Wagner was distraught by his performance. The following spring, he refused to send his portrait to a "Hall of Fame" for batting champions, citing his play in the World Series. "I was too bum last year", he wrote. "I was a joke in that Boston-Pittsburgh Series. What does it profit a man to hammer along and make a few hits when they are not needed only to fall down when it comes to a pinch? I would be ashamed to have my picture up now."[17]

Wagner and the Pirates were given a chance to prove that they were not "yellow" in 1909. The Pirates faced Ty Cobb's Detroit Tigers. The series was the only meeting of the two superior batsmen of the day, and the first time that the batting champions of each league faced one another (this later occurred thrice more, in 1931, 1954, and 2012 World Series).

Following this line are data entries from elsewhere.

Simulation summary

According to DFT (r2SCAN), La$_{2}$Mo$_{2}$C$_{3}$ in C2/m has a quadrupole coupling size (Mo) of 10.2 MHz and a highest NQR line (Mo) of 3.00 MHz.
At the DFT (r2SCAN) level, Ag$_{3}$TaS$_{4}$ in Pmn2$_{1}$ shows a nearest neighbours (Ta–S) of 2.28 Å and a nearest neighbours (Ag–S) of 2.52 Å.
At the DFT (r2SCAN) level, BaZnAlF7 in P21/c shows an elastic constant (C46) of 10.4 GPa.
At the hybrid DFT (HSE06) level, SrIn$_{2}$Se$_{4}$ in Fddd shows a theoretical least direct gap of 2.55 eV and a theoretical band gap with spin-orbit coupling of 2.45 eV.
According to r2SCAN + SOC, MnIn2Cl4 in Pbam has a magnetic anisotropy constant of 0.059 MJ/m³ and a magnetic anisotropy energy of 0.068 meV per magnetic atom.
According to DFT (r2SCAN), 4H-Au in P63/mmc has an absorption of a small sphere in water (400 to 700 nm) of 31 μm²/μm³ and an absorption of a small sphere in water (700 to 1350 nm) of 1.0 μm²/μm³.
According to hybrid DFT (HSE06), Co3O2F4 in P-1 has a theoretical band gap of 2.0 eV.
At the DFT (r2SCAN) level, CoNi$_{2}$ZnN in P4/mmm shows an electrons per atom (filled shells, N 2p) of 4.4 and a band centre from the Fermi level (filled shells, N 2p) of -7.08 eV.
At the DFT (r2SCAN) level, Ba$_{4}$CaMg$_{3}$ in Pmmm (remark: metallic, and in good metals electrons carry most of the heat) shows an electronic thermal conductivity by Wiedemann Franz at 300 K of 9.1 W/(m K), a bulk over shear modulus of 1.76, a longitudinal sound speed of 2.90 km/s, a transverse sound speed of 1.65 km/s, a mean sound speed of 1.84 km/s, a Debye temperature of 154 K and a minimum lattice thermal conductivity of 0.27 W/(m K).
At the DFT (r2SCAN) level, Ta4InSiC2 in P-6m2 shows a permittivity at 633 nm (ε1) of 1.8 and a permittivity at 633 nm (ε2) of 21.
At the DFT (r2SCAN) level, CsLiOsH6 in Cm shows an electron mass (along b) of 0.13 m_e and an electron mass (at 3° from c) of 33 m_e.
According to DFT (r2SCAN), Ir2ZnGa2 in P4/mbm has a nearest neighbours (Ir–Ga) of 2.50 Å and a nearest neighbours (Ir–Zn) of 2.69 Å.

Wagner was by this time 35 years old, Cobb just 22.

This time, Wagner could not be stifled as he outhit Cobb, .333 to .231, and stole six bases, establishing the new Series record. The speed demon Cobb only managed two steals, one of which Cobb himself admitted was a botched call. Wagner recounted: "We had him out at second. We put up a squawk, but Silk O'Loughlin, the umpire, overruled it. We kept the squawk going for a minute or so, making no headway of course, and then Cobb spoke up. He turned to O'Loughlin, an American League umpire, by the way, and said, 'Of course I was out. They had me by a foot. You just booted the play, so come on, let's play ball.'"[18]

There was also a story that was widely circulated over the years and famously recounted in Lawrence Ritter's The Glory of Their Times, that at one point Cobb was on first; he bragged to Wagner that he was going to steal second and threatened to assault him physically doing it; Wagner defiantly dared him to try it and placed an especially rough tag to Cobb's mouth; and the two exchanged choice words. Cobb denied it in his autobiography, and the play-by-play of the 1909 World Series confirms that the event could not have happened as stated: Cobb was never tagged out by Wagner in a caught-stealing. The Pirates won the series in seven games behind the pitching of rookie Babe Adams.

Later career

[edit]
Wagner in 1914

In 1910, Wagner's average fell to .320, his lowest average since 1898. Nevertheless, he aged exceptionally well; the three highest OPS+ seasons by any shortstop aged 35 or older belong to Wagner, and even his age-41 season ranks eighth on the list.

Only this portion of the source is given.